The keyword essay on “body” explains that in children’s literature the body is often turned into a material frame for the child. The body becomes a material thing that children focus on. Society sexualizes children’s bodies and represents there innocence and vulnerability as being “sexy”. Body image is a very central aspect of a young girls’ development and comes about when the girl begins to think of her body as a material thing. As culture continually sexualizes the child body and tells young girls particularity what is a beautiful or even sexy, young girls begin to develop ideas around their own body and how they view themselves. In Toni Morrison’s, The Bluest Eye, we can observe the keyword essay on “body” to be acting in multiple ways. First, the girls in The Bluest Eye seem to connect their body and sexuality in an odd idea of being able to ruin your body with the loss of virginity. In addition, Pecola has a very negative view of her body and is always longing to look like Shirley Temple on her cup and have blue eyes. Third, Penola’s body is sexualized throughout the novel by the start of her period and rape of her father who sexually longed for this young girl. Her innocence was appealing and even sexy to him. At the conclusion of the novel, Pecola convinces herself that she has blue eyes as a way to cope with her longing to be different and the severe hardship she has faced in life. Pecola has a distorted body image because she longs for a body that society tells her is beautiful.

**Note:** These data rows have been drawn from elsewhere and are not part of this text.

Relaxed crystal structures

LaMgAlS4 (Ama2), relaxed in r2SCAN:
{"group": "Ama2", "cell": {"a": 10.073, "b": 9.972, "c": 6.387}, "sites": [["La", "4a", 0, 0, 0], ["Mg", "4b", 0.25, 0.1643, 0.4398], ["Al", "4b", 0.25, 0.2808, 0.9959], ["S", "8c", 0.0752, 0.264, 0.2162], ["S", "4b", 0.25, 0.9414, 0.2559], ["S", "4b", 0.25, 0.0901, 0.7995]]}

La2MgAl2S7 (P-421m), relaxed in r2SCAN:
{"group": "P-42_1m", "cell": {"a": 9.684, "c": 6.283}, "sites": [["La", "4e", 0.3387, 0.1613, 0.512], ["Mg", "2a", 0, 0, 0], ["Al", "4e", 0.1493, 0.3507, 0.9295], ["S", "2c", 0.5, 0, 0.214], ["S", "4e", 0.1401, 0.3599, 0.2809], ["S", "8f", 0.0786, 0.1657, 0.7454]]}

La2MgAl2S7 (P21), relaxed in r2SCAN:
{"group": "P2_1", "cell": {"a": 9.645, "b": 9.638, "c": 6.316, "beta": 92.14}, "sites": [["La", "2a", 0.0767, 0.165, 0.5328], ["La", "2a", 0.3979, 0.8623, 0.4891], ["Mg", "2a", 0.907, 0.3676, 0.9682], ["Al", "2a", 0.7382, 0.0188, 0.0126], ["Al", "2a", 0.6032, 0.6679, 0.9498], ["S", "2a", 0.7673, 0.5428, 0.8015], ["S", "2a", 0.8837, 0.3724, 0.3379], ["S", "2a", 0.6129, 0.6593, 0.3012], ["S", "2a", 0.8151, 0.1705, 0.775], ["S", "2a", 0.6376, 0.8696, 0.7854], ["S", "2a", 0.8968, 0.9309, 0.2374], ["S", "2a", 0.5839, 0.0941, 0.2453]]}

LaMgAlS4 (I222), relaxed in r2SCAN:
{"group": "I222", "cell": {"a": 7.141, "b": 7.294, "c": 6.148}, "sites": [["La", "2a", 0, 0, 0], ["Mg", "2d", 0, 0.5, 0], ["Al", "2b", 0.5, 0, 0], ["S", "8k", 0.1761, 0.3287, 0.2729]]}

LaMgAlS4 (Ama2), relaxed in PBEsol:
{"group": "Ama2", "cell": {"a": 9.921, "b": 9.825, "c": 6.353}, "sites": [["La", "4a", 0, 0, 0], ["Mg", "4b", 0.25, 0.334, 0.0673], ["Al", "4b", 0.25, 0.1337, 0.414], ["S", "8c", 0.0674, 0.2367, 0.2786], ["S", "4b", 0.25, 0.9346, 0.2255], ["S", "4b", 0.25, 0.0691, 0.7521]]}

MgAl2S4 (C2221), relaxed in PBEsol:
{"group": "C222_1", "cell": {"a": 9.257, "b": 8.486, "c": 7.887}, "sites": [["Mg", "4a", 0.1742, 0, 0], ["Al", "4a", 0.8275, 0, 0], ["Al", "4b", 0, 0.3354, 0.25], ["S", "8c", 0.9849, 0.206, 0.0026], ["S", "8c", 0.3093, 1.004, 0.2651]]}

MgAl2S4 (P21/m), relaxed in r2SCAN:
{"group": "P2_1/m", "cell": {"a": 6.482, "b": 3.672, "c": 12.35, "beta": 90.13}, "sites": [["Al", "2e", 0.2596, 0.25, 0.0011], ["Mg", "2e", 0.5754, 0.25, 0.2991], ["Al", "2e", 0.0927, 0.75, 0.2931], ["S", "2e", 0.5869, 0.25, 0.0994], ["S", "2e", 0.085, 0.75, 0.1026], ["S", "2e", 0.3961, 0.75, 0.3705], ["S", "2e", 0.9296, 0.25, 0.3539]]}

MgAl2S4 (Fd-3m), relaxed in PBEsol:
{"group": "Fd-3m", "origin": 2, "cell": {"a": 10.154}, "sites": [["Mg", "8a", 0.125, 0.125, 0.125], ["Al", "16d", 0.5, 0.5, 0.5], ["S", "32e", 0.262, 0.262, 0.262]]}

MgAl2S4 (R3m), relaxed in r2SCAN:
{"group": "R3m", "cell": {"a": 7.176, "c": 17.692}, "sites": [["Mg", "3a", 0, 0, 0.125], ["Mg", "3a", 0, 0, 0.5006], ["Al", "3a", 0, 0, 0.8833], ["Al", "9b", 0.4941, 0.5059, 0.0047], ["S", "3a", 0, 0, 0.2621], ["S", "3a", 0, 0, 0.7478], ["S", "9b", 0.1786, 0.8214, 0.0782], ["S", "9b", 0.825, 0.175, 0.9259]]}

MgAl2S4 (Pc), relaxed in PBEsol:
{"group": "Pn", "cell": {"a": 7.743, "b": 6.428, "c": 6.113, "beta": 90.2}, "sites": [["Mg", "2a", 0.25, 0.3328, 0], ["Al", "2a", 0.0028, 0.8259, 0.003], ["Al", "2a", 0.755, 0.3224, 0.0062], ["S", "2a", 0.0159, 0.8333, 0.373], ["S", "2a", 0.4878, 0.8458, 0.3707], ["S", "2a", 0.2567, 0.3387, 0.4039], ["S", "2a", 0.7534, 0.3047, 0.3768]]}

Body image is a similar struggle for all developing girls throughout multiple time periods. In model Cameron Russell’s TED talk about body image, she shares that the body and how people view you is a very powerful thing. She highlights how society constructs the idea of what is worthy and girls are prompted or forced to conform to the ideal standard of beauty. Body image would not be as big of an issue for girls if society and media did not construct what the beautiful and ideal body is. Cameron also speaks to the fact that her whiteness is valued and seen as beautiful and sexy in her industry. Cameron remarks that, “For the past two centuries we have defined beauty not just as health, youth and symmetry that we are programmed to admire. But also as tall slender figures and femininity and white skin.” In 2007 models on the runway were counted and less that 4% were not white. Our culture has created a legacy of what beauty is and constructed the idea that our outward body is extremely important to who we are. Lastly, Cameron speaks to the reality that young girls are very often sexualized in the modeling industry and society in general. She was taking racy photos for magazines before her first period or even boyfriend.
Both Pecola’s views of beauty in The Bluest Eye and Cameron Russell’s talk on body image as a model, show that the sexualization and materialization of children’s bodies lead to distinct messages that children and young girls have about their bodies. The image that girls hold about there body is a powerful part of their development.